Central bank digital currencies (CBDC), which have the potential to outperform everything else on the market, including Bitcoin and stablecoins, have been identified as the “holy grail” of cross-border payments, according to a paper by the European Central Bank (ECB).
The central bank investigation also discovered that Bitcoin was the “least credible” and “inherently expensive and wasteful” of all the other technologies they investigated for cross-border payments.
Central Bank Digital Currencies (CBDC)
Researchers at the central bank examined several solutions in their study titled “Towards The Holy Grail of Cross-Border Payments.” These transfers, sometimes known as remittances, continue to be cumbersome, expensive, and ineffective. According to the report, which Ulrich Bindseil, the director-general for market infrastructure and payments at the European Central Bank, co-authored,
“The holy grail of cross-border payments is a solution allowing cross-border payments to be immediate, cheap, universal, and settled in a secure settlement medium.”
The average cost of sending money abroad as of March 2022 was 6.09%. The price of a single transfer can increase by as much as 20% in rare cases. Therefore, the paper compared various prospective solutions and evaluated which would offer the best one.
The Proof-of-Work (PoW) consensus mechanism used by Bitcoin is “inherently inefficient;” the coin itself is “inherently unstable in terms of its purchasing power,” according to the analysis, which also discovered several other problems in the system.
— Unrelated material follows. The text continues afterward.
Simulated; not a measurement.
{"formula": "PdPt3S4", "space_group": "P4_2/m", "property": "relaxed structure and formation energy", "method": {"name": "r²SCAN", "program": "our DFT code", "known_error": "On compounds other than oxides and halides in our tests, it missed measured formation enthalpies by 0.06 eV per atom and volumes by 1.6% on average. Its competing phases and elements may have used one too. Put on one zero, their energies agreed within 0.13 meV per atom in nine of ten, but about one magnetic run in fifty ended in another state."}, "notes": ["A learned potential took the relaxation's first steps, and DFT finished it. No distortion of lower symmetry was looked for, except any that an order of spins or orbitals brings, so the crystal may be unstable against one.", "The values with spin–orbit coupling rest on a further run, with no atom moved. All the others leave it out. In our tests on six compounds, our DFT code and VASP differed by 0.01 eV per atom on average in the coupling's effect on the formation energy.", "The hull is built from a list of measured and predicted phases of these elements, in the same method. Most of those were relaxed by a learned potential and then loosely by DFT, which in a few left the potential's cell as it was.", "In our tests the cohesive energies of 22 transition metals missed by 0.4 eV per atom on average, and a compound carries its elements' errors in proportion.", "A label such as Pt1 counts that element's sites, in the structure's order.", "The formation energy is relative to fcc Pd (ferromagnetic in r²SCAN, unlike the real metal; the moments lower that metal by about 10 meV per Pd atom), fcc Pt and orthorhombic S₈.", "Our list of phases has no other structure of this formula, so none was compared.", "With spin–orbit coupling a gap in r²SCAN is usually too narrow, so it needn't be nearer the real one than the gap without."], "caution": "Some of these results are doubtful; see the notes after them.", "structure": {"cell": {"a": 6.442, "c": 6.615}, "sites": [["Pd", "2c", 0, 0.5, 0], ["Pt", "2e", 0, 0, 0.25], ["Pt", "4j", 0.4724, 0.2565, 0], ["S", "8k", 0.1958, 0.3055, 0.2279]], "relaxed_in": "r²SCAN", "before_relaxation": {"source": "a calculated one, made by putting other elements into a structure from the Materials Project or the Crystallography Open Database and relaxing it with the learned potential PET-OMat", "space_group": "P4_2/m", "cell": {"a": 6.474, "c": 6.675}, "sites": [["Pd", "2c", 0, 0.5, 0], ["Pt", "2e", 0, 0, 0.25], ["Pt", "4j", 0.4725, 0.256, 0], ["S", "8k", 0.195, 0.3068, 0.2272]]}}, "values": {"formation_energy_eV_per_atom": -0.503, "energy_above_hull_meV_per_atom": 23, "cohesive_energy_eV_per_atom": 4.62, "band_gap_eV": 0.47, "gap_is_direct": false, "least_direct_gap_eV": 0.51, "density_g_per_cm3": 9.92, "volume_Å3_per_atom": 17.16, "magnetic_order": "none", "formation_energy_with_spin_orbit_eV_per_atom": -0.481, "band_gap_with_spin_orbit_eV": 0.37, "least_direct_gap_with_spin_orbit_eV": 0.37, "dimensions_of_bonding": 3, "is_polar": false, "nearest_neighbours_Å": {"Pd–S": 2.33, "Pt–S": 2.33}, "neighbours": {"Pd": "8 S (4 at 2.33 and 4 at 3.31 Å) [PdS₄ square, angles 81 to 99°]", "Pt1": "4 S at 2.34 Å [PtS₄ square]", "Pt2": "4 S (2 at 2.33 and 2 at 2.36 Å) [PtS₄ square, angles 80 to 101°]", "S": "2 Pd at 2.33 and 3.31 Å and 3 Pt (1 at 2.33, 1 at 2.34 and 1 at 2.36 Å)"}, "shortest_distances_of_other_pairs_Å": {"Pt–Pt": 3.16, "Pd–Pt": 3.42}, "lowest_mixture_of_other_formulas": [{"formula": "PtS", "space_group": "P4_2/mmc", "share_of_atoms": 0.75, "formation_energy_eV_per_atom": -0.546, "structure_is_from": "the Materials Project"}, {"formula": "PdS", "space_group": "P4_2/m", "share_of_atoms": 0.25, "formation_energy_eV_per_atom": -0.467, "structure_is_from": "the Materials Project"}], "energy_above_that_mixture_meV_per_atom": 23}, "notes_on_the_results": {"notes": ["With a gap as narrow as this crystal's, r²SCAN can put the wrong valley lowest, as it does in Ge.", "Through its 8 S, Pd shares edges with 12 Pt, and corners with 8 Pd. Through its 4 S, each Pt shares edges with 4 Pd, and corners with 8 Pt (Pt–S–Pt 110 to 124°).", "No moments survive from a start with parallel spins.", "The band gap is indirect, from Z to Γ. The least direct gap lies at Γ.", "Spin–orbit coupling changes the gap by at most a third, and on average narrows the direct gaps by under a third of the least one, so the bands are taken not to be inverted by it.", "In r²SCAN, a gap as narrow as this crystal's is often half the real one, or less."]}, "run_times": {"relaxation_and_ground_state": ["The learned potential PET-MAD, first guess at the structure, which DFT may not use (16 atoms): 15 s on 4 vCPUs (AMD EPYC).", "Our DFT code, r²SCAN single point, 3 runs (16 atoms): from 8 s (36 k-points, spin-polarised) to 15 s (128 k-points) on 4 vCPUs (Intel Xeon), summing to 32 s.", "Our DFT code, r²SCAN relaxation (16 atoms, 96 k-points, 6 steps): 11 s on 16 vCPUs (Intel Xeon).", "Our DFT code, r²SCAN single point with band energies, 2 runs (16 atoms, 96 k-points): 17 s (bands at 32 k-points) and 33 s (bands at 87 k-points) on 4 vCPUs (AMD EPYC).", "Our DFT code, r²SCAN single point with band energies (16 atoms, 96 k-points, bands at 5 k-points): 4 s on 16 vCPUs (AMD EPYC).", "Our DFT code, r²SCAN single point with band energies (16 atoms, 96 k-points, bands at 5 k-points): 3 s on one H100 GPU.", "Our DFT code, r²SCAN+SOC single point with band energies (16 atoms, 48 k-points, bands at 11 k-points): 84 s on 4 vCPUs (AMD EPYC 7R32).", "Our DFT code, r²SCAN+SOC single point with band energies (16 atoms, 48 k-points, with a search for the band edges over many further k-points): 3 s on one H100 GPU.", "Together these used 16 vCPU-minutes and 6 s of an H100."]}}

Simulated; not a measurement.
{"molecule": "WCl5(OiPr)", "what": "The cross section and rate for the ionisation of pentachloro(isopropoxo)tungsten by electrons, with its polarisability, in the gas", "formula": "C3H7Cl5OW", "ligands": {"OiPr": "isopropoxo"}, "about": "Each species is calculated as one molecule in vacuum, in its lowest form found. Molecules are chosen to fill series, and some have never been made.", "series": ["The ions of WCl5X, in the gas", "The ions of WCl₆₋ₙ(OiPr)ₙ, in the gas"], "method": {"structure": "The lowest form found of the neutral, a singlet, from starts that the learned potential OrbMol-v2 proposed. It was relaxed in ωB97X-D3(BJ), in PySCF.", "cross_section": "The binary-encounter-Bethe (BEB) model of Kim and Rudd (Phys. Rev. A 50, 3954), a formula with no fitted constant, on the binding and kinetic energies of Hartree–Fock orbitals from PySCF 2.15.1. Those are in def2-TZVP. The highest level is moved to ωB97M-V's vertical ionisation energy, and the others keep Hartree–Fock's, which are often too deep. The rates depend strongly on those levels, so they're rougher than the peak. It's the total over all the ions that a collision gives, but leaves out excitation followed by autoionisation. Atoms beyond Ne have that basis uncontracted, and SBKJC core potentials, after Huo and Kim (Chem. Phys. Lett. 319, 576). Ionisation from those cores is left out. With a transition metal, Hartree–Fock can settle in another electronic state than DFT's, which wasn't tested for here. Where a repeat of such a molecule found another state, the peak moved by up to 14%.", "dipole_and_polarisability": "ωB97M-V without its VV10 term, in PySCF, with all electrons in x2c-TZVPPall and diffuse functions. The polarisability is the electronic part alone, from the dipole in small static fields."}, "checks_against_measurements": ["On 1 measured peak cross section of a transition metal's compound, BEB is off by 0.30 Å² (2.0%), but that is too few to judge.", "The rates, and the cross sections away from the peak, aren't checked.", "On 16 measured polarisabilities (of hydrides, halides, three metallocenes and OsO4), ωB97M-V is off by a mean of 0.31 Å³ (3.6%), which passes the limit of 6% that was set beforehand, as do its trends. It had no case like this one, so this counts as unchecked."], "vertical_ionisation_energy_eV": {"ωB97M-V": 10.6, "PBE0-D3(BJ)": 10.19, "r²SCAN-D4": 9.86, "B2GP-PLYP-D3(BJ)": 10.41}, "Hartree–Fock_orbitals_[binding_eV,kinetic_eV,electrons]": [[11.8, 26.4, 6, "moved to the ionisation energy"], [12.5, 26.6, 4], [12.8, 26.7, 4], [13.0, 34.5, 4], [14.2, 29.5, 4], [14.8, 26.5, 6], [15.4, 28.1, 2], [15.4, 21.9, 2], [15.8, 29.4, 4], [16.6, 30.7, 2], [16.7, 25.8, 2], [16.7, 32.2, 2], [18.4, 40.6, 4], [20.3, 39.7, 2], [23.4, 44.0, 2], [26.5, 35.4, 2], [29.3, 28.4, 2], [29.5, 16.1, 2], [29.5, 17.9, 2], [29.8, 25.8, 2], [29.9, 17.3, 2], [30.6, 14.5, 2], [38.5, 72.6, 2], [59.9, 50.6, 6], [100.6, 37.2, 2], [306.9, 435.9, 6], [561.9, 794.4, 2]], "BEB_cross_section_Å²": {"12 eV": 0.542, "15 eV": 2.86, "20 eV": 9.14, "30 eV": 18.2, "50 eV": 26.0, "70 eV": 27.7, "100 eV": 27.1, "200 eV": 21.5, "500 eV": 12.6, "1000 eV": 7.62}, "its_peak": {"eV": 75, "Å²": 27.8}, "BEB_rate_coefficient_for_Maxwellian_electrons_m³_per_s": {"kT = 2 eV": {"value": 4.3e-16, "with_the_methods'_highest_and_lowest_ionisation_energies": [4.3e-16, 6e-16]}, "kT = 3 eV": {"value": 4.2e-15, "with_the_methods'_highest_and_lowest_ionisation_energies": [4.2e-15, 5.1e-15]}, "kT = 5 eV": {"value": 3.2e-14, "with_the_methods'_highest_and_lowest_ionisation_energies": [3.2e-14, 3.5e-14]}, "kT = 10 eV": {"value": 1.8e-13, "with_the_methods'_highest_and_lowest_ionisation_energies": [1.8e-13, 1.9e-13]}}, "in_ωB97M-V": {"dipole_moment_D": 5.04, "mean_polarisability_Å³": 25.5}, "atoms_in_ωB97X-D3(BJ)_Å": "W 0.000 0.000 0.000; Cl -1.928 -0.468 -1.150; Cl 0.533 -2.237 -0.147; Cl 0.965 0.400 -2.073; Cl -0.658 2.194 0.152; Cl -0.982 -0.396 2.020; C 3.772 -0.368 1.417; C 3.032 0.607 0.518; C 3.283 2.075 0.817; O 1.625 0.362 0.666; H 3.544 -0.170 2.475; H 3.492 -1.404 1.179; H 4.856 -0.255 1.264; H 3.234 0.392 -0.546; H 2.683 2.714 0.154; H 3.030 2.308 1.863; H 4.348 2.302 0.654", "run_times": ["ωB97X-D3(BJ) relaxations of a neutral species, with its vibrations, and its single points in four functionals and with spin–orbit coupling, and its ions at that structure, its Hartree–Fock orbitals and its dipole in small fields, in PySCF (17 atoms): 1,736 s on 16 vCPUs (AMD EPYC)."]}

The cryptocurrency is also classified as a “global means of criminal payment” by this statement.
Bitcoin is “unlikely to be the holy grail of cross-border payments,” the article’s conclusion reads. And stablecoins are “more troublesome” than Bitcoin because of their fragmentation and “closed loop” mechanisms. A CBDC controlled by central banks like the European Central Bank is the best and most likely route towards the “holy grail” of efficient payments, according to the 59-page major bank paper, which meticulously weighed the advantages of each alternative.